I don't care about the middle part because I don't know if it matters right now, but what is with the whole "conflicting types for 'keyBoard'" crap? They are the exact same as far as I can tell, and I can't find any help on this topic

Answer 1

According to the error message, your function is defined as:

const char * keyBoard(char hintTxt[30], int maxNumbers, bool multiLine)

But you declare it as:

const char * keyBoard();

These don't match. The declaration has to match the definition:

const char * keyBoard(char hintTxt[30], int maxNumbers, bool multiLine);

Answer 2

You declared the function without its prototype that is the number and types of parameters are unknown

const char * keyBoard();

In this case when the function is called the compiler performs the so-called default argument promotions . And the error message means the following (6.5.2.2 Function calls)
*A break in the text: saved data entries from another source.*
When Ba3Ag2Bi4 (space group C2/m) is calculated with r2SCAN+rVV10, the volume-normalized absorption cross section of a small nanosphere in water (400–700 nm) is 14 μm²/μm³ and the volume-normalized absorption cross section of a small nanosphere in water (700–1350 nm) is 6.0 μm²/μm³.
We ran r2SCAN+rVV10 on RaAcAgS3 (space group C2/m) and found that its energy spacing of the two uppermost valence bands is 0.15 eV.
We ran r2SCAN on CaFe$_2$As$_2$ (Ca122) (space group #139) and found that its Fe 3d electron count per atom (filled states) is 6.7, its occupied Fe 3d band centre relative to E$_F$ is -3.00 eV, its As 4s electron count per atom (filled states) is 1.7, its occupied As 4s band centre relative to E$_F$ is -11.71 eV, its As 4p electron count per atom (filled states) is 4.3 and its occupied As 4p band centre relative to E$_F$ is -3.74 eV.
When Sc2Rh3In2 (space group R-3m) is calculated with r2SCAN (remark: metallic, and in good metals electrons carry most of the heat), the electronic heat conductivity λ$_e$ at room temperature by the Wiedemann–Franz–Lorenz law is 53 W/(m·K), the B/G ratio is 2.94, the compressional wave velocity is 4.75 km s⁻¹, the sound velocity v$_T$ (shear mode) is 2.30 km s⁻¹, the Debye sound velocity v$_D$ is 2.58 km s⁻¹, the characteristic Debye temperature Θ is 292 K and the minimum lattice thermal conductivity is 0.75 W/(m·K).
We ran r2SCAN on Y$_2$Ni$_3$PdSi$_4$ (space group #115) and found that its ΔE$_f$ is -0.9 eV atom⁻¹.
We ran HSE06 on Ca$_2$InCl$_5$ (space group #63) and found that its computed lowest direct bandgap is 4.83 eV and its computed energy gap including spin-orbit interaction is 4.36 eV.
When C$_5$H$_8$IN$_3$ (space group #14) is calculated with r2SCAN+rVV10, the C 2p electron count per atom (filled states) is 2.6, the carbon 2p band centre (filled states only, valence band top at zero) is -6.09 eV, the H 1s electron count per atom (filled states) is 0.6, the hydrogen 1s band centre (filled states only, valence band top at zero) is -6.69 eV, the N 2p electron count per atom (filled states) is 3.3 and the nitrogen 2p band centre (filled states only, valence band top at zero) is -5.42 eV.
When C$_4$H$_{12}$CoN$_2$O$_6$S$_2$ (space group #14) is calculated with r2SCAN+rVV10 shifted to the HSE06 gap, the zero-frequency electronic refractive index is 1.59, the electronic dielectric constant is 2.52, the 589 nm refractive index is 1.60, the long-wavelength Δn is 0.023, the birefringence at 589 nm is 0.023 and the Abbe number V$_d$ is 88.
When half-Heusler GdNiBi is calculated with r2SCAN, the mean Gd spin magnetic moment including the spin polarization it induces is 7 μB.
We ran r2SCAN on Ca$_4$PdAu (space group #123) and found that its bulk elastic modulus is 37 GPa.
We ran r2SCAN on Y$_3$Zn$_2$Si$_4$ (space group #12) and found that its mean imaginary part of the interband dielectric function from 800 to 2500 nm is 23.
When LaYPdCu (space group #216) is calculated with r2SCAN, the average La Bader charge is 1.29 e, the average Y Bader charge is 1.57 e, the average Pd Bader charge is -1.70 e and the average Cu Bader charge is -1.16 e.
When Ca$_3$La$_2$Pd$_4$ (space group #14) is calculated with r2SCAN, the Bader volume averaged over Ca sites is 14.6 Å³, the Bader volume averaged over La sites is 25.1 Å³ and the Bader volume averaged over Pd sites is 33.1 Å³.
When Y$_4$PTe$_2$Se (space group #10) is calculated with r2SCAN+rVV10, the shear modulus G is 46.2 GPa, the Young's modulus E is 115 GPa, the negative ratio of transverse to axial strain is 0.25, the density is 5.75 g/cm³, the bulk modulus of elasticity is 75.9 GPa and the universal anisotropic index is 1.1.
We ran r2SCAN on TmBi2O4I (space group P4/mmm) (remark: 4f levels left out) and found that its rate of change of the band gap with pressure is 107 meV/GPa, its computed hydrostatic deformation potential of the gap (dE_g/dlnV) is -7.35 eV, its computed derivative of the smallest direct gap with respect to ln V is -8.15 eV and its bulk modulus of elasticity is 68.4 GPa.
We ran r2SCAN+rVV10 on PtSnBi3 (space group C2/m) and found that its ΔE$_f$ is -0.1 eV atom⁻¹.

6 If the expression that denotes the called function has a type that does not include a prototype, the integer promotions are performed on each argument, and arguments that have type float are promoted to double. These are called the default argument promotions ....

You should declare the function specifying its parameters before to call it.

const char * keyBoard(char hintTxt[30], int maxNumbers, bool multiLine);

Take into account that a declaration does not need to match the function definition. You may declare a function without its parameters. But in this case you have to take into account the default argument promotions .